Function/variable scope (pass by value or reference?)

frooyo picture frooyo · May 25, 2011 · Viewed 43.8k times · Source

I'm completely confused by Lua's variable scoping and function argument passing (value or reference).

See the code below:

local a = 9        -- since it's define local, should not have func scope
local t = {4,6}    -- since it's define local, should not have func scope

function moda(a)
  a = 10           -- creates a global var?
end
function modt(t)
  t[1] = 7         -- create a global var?
  t[2] = 8
end

moda(a)
modt(t)
print(a)  -- print 9 (function does not modify the parent variable)
print(t[1]..t[2])  -- print 78 (some how modt is modifying the parent t var) 

As such, this behavior completely confuses me.

  • Does this mean that table variables are passed to the function by reference and not value?

  • How is the global variable creation conflicting with the already define local variable?

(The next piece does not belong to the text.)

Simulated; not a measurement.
{"formula": "(NH4)2(N2H6)(SO4)2", "space_group": "P-1", "property": "orbital make-up of the electronic states", "method": {"name": "r²SCAN+rVV10, with Löwdin's projections of the states", "program": "our DFT code", "known_error": "In our tests on 61 crystals, our DFT code and VASP agreed within 0.05 eV on a centre and 1 point on a share nine times in ten, but another choice of orbitals often changes a share by 10 to 60% of itself, and typically moves a centre by 0.1 eV, or by 0.3 for an early metal's d and 0.7 for a metal's p."}, "notes": ["Our DFT code projects the states on free atoms' orbitals, made orthogonal by Löwdin's method, and our own script averages over energy, so counts and shares are approximate.", "A shell's centre is the mean energy of the middle 80% of its filled states, over all its element's atoms, and its marks are the means around their 10% and 90% points. Its count includes its share of the bonds, so a formally empty shell has one too.", "What a shell has below the lowest energy that is counted, as in the 2s bands of N, O and F, is left out, so its count can be short.", "Energies are from the valence-band top, and states are counted down to −12 eV. A shell may have gaps between its marks, so its centre is a mean and needn't be a level. Weight in a distant band can pull a mark far out, and the centre too.", "The shares of the highest filled and the lowest empty state are means over any states that are degenerate with them. Those within 0.3 eV can differ, since a flatter band nearby can outweigh that state.", "The remaining notes are on the crystal's structure and ground state.", "In a crystal of molecules, the gap in r²SCAN+rVV10 was typically 35 to 45% narrower than by G₀W₀ in our tests."], "caution": "Some of these results are doubtful; see the notes after them.", "values": {"filled_shells": {"N 2p": {"electrons_per_atom": 4.0, "centre_eV": -7.08, "lower_mark_eV": -9.2, "upper_mark_eV": -4.2}, "H 1s": {"electrons_per_atom": 0.5, "centre_eV": -7.2, "lower_mark_eV": -9.2, "upper_mark_eV": -5.6}, "S 3p": {"electrons_per_atom": 1.2, "centre_eV": -5.61, "lower_mark_eV": -7.0, "upper_mark_eV": -4.1}, "O 2p": {"electrons_per_atom": 4.9, "centre_eV": -2.43, "lower_mark_eV": -6.5, "upper_mark_eV": -0.2}}, "shares_within_0.3_eV_of_the_valence_band_top_percent": {"O 2p": 97, "N 2p": 2, "the rest": 1}, "shares_within_0.3_eV_of_the_conduction_band_bottom_percent": {"H 1s": 46, "O 2p": 3, "N 2p": 2, "the rest": 48}, "shares_of_the_highest_filled_state_percent": {"O 2p": 97, "N 2p": 2, "the rest": 1}, "shares_of_the_lowest_empty_state_percent": {"H 1s": 47, "O 2p": 3, "N 2p": 2, "the rest": 49}}, "structure": {"cell": {"a": 5.569, "b": 5.554, "c": 8.439, "alpha": 71.4, "beta": 73, "gamma": 65.05}, "sites": [["N", "2i", 0.0659, 0.3645, 0.4867], ["N", "2i", 0.1866, 0.7149, 0.9132], ["H", "2i", 0.0054, 0.7404, 0.8879], ["H", "2i", 0.0801, 0.7176, 0.5019], ["H", "2i", 0.1837, 0.3662, 0.3667], ["H", "2i", 0.1829, 0.2522, 0.5808], ["H", "2i", 0.1805, 0.6799, 0.0407], ["H", "2i", 0.2262, 0.8924, 0.8559], ["H", "2i", 0.3434, 0.5564, 0.8662], ["S", "2i", 0.4154, 0.8762, 0.2749], ["O", "2i", 0.2953, 0.1676, 0.1907], ["O", "2i", 0.2852, 0.2063, 0.7641], ["O", "2i", 0.3227, 0.8382, 0.4621], ["O", "2i", 0.3372, 0.7035, 0.2128]], "relaxed_in": "r²SCAN+rVV10", "starting_structure": "a calculated one from the Materials Project"}, "ground_state": {"method": "r²SCAN+rVV10", "program": "our DFT code", "energy_above_hull_meV_per_atom": 45, "magnetic_order": "none"}, "notes_on_the_results": {"notes": ["The rest of the states lies in shells that aren't named, such as most elements' outer s, or in no orbital, as between the atoms. At the conduction-band bottom it is so large that the named shells are a poor description."]}, "run_times": {"this_property": ["Our DFT code, r²SCAN+rVV10 single point with density of states (28 atoms, 100 k-points, 924-point k-mesh for the density of states): 1.7 min on 16 vCPUs (Intel Xeon)."]}}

    • Why is modt able to modify the table yet moda is not able to modify the a variable?

Answer

Bas Bossink picture Bas Bossink · May 25, 2011

You guessed right, table variables are passed by reference. Citing Lua 5.1 Reference Manual:

There are eight basic types in Lua: nil, boolean, number, string, function, userdata, thread, and table. ....

Tables, functions, threads, and (full) userdata values are objects: variables do not actually contain these values, only references to them. Assignment, parameter passing, and function returns always manipulate references to such values; these operations do not imply any kind of copy.

So nil, booleans, numbers and strings are passed by value. This exactly explains the behavior you observe.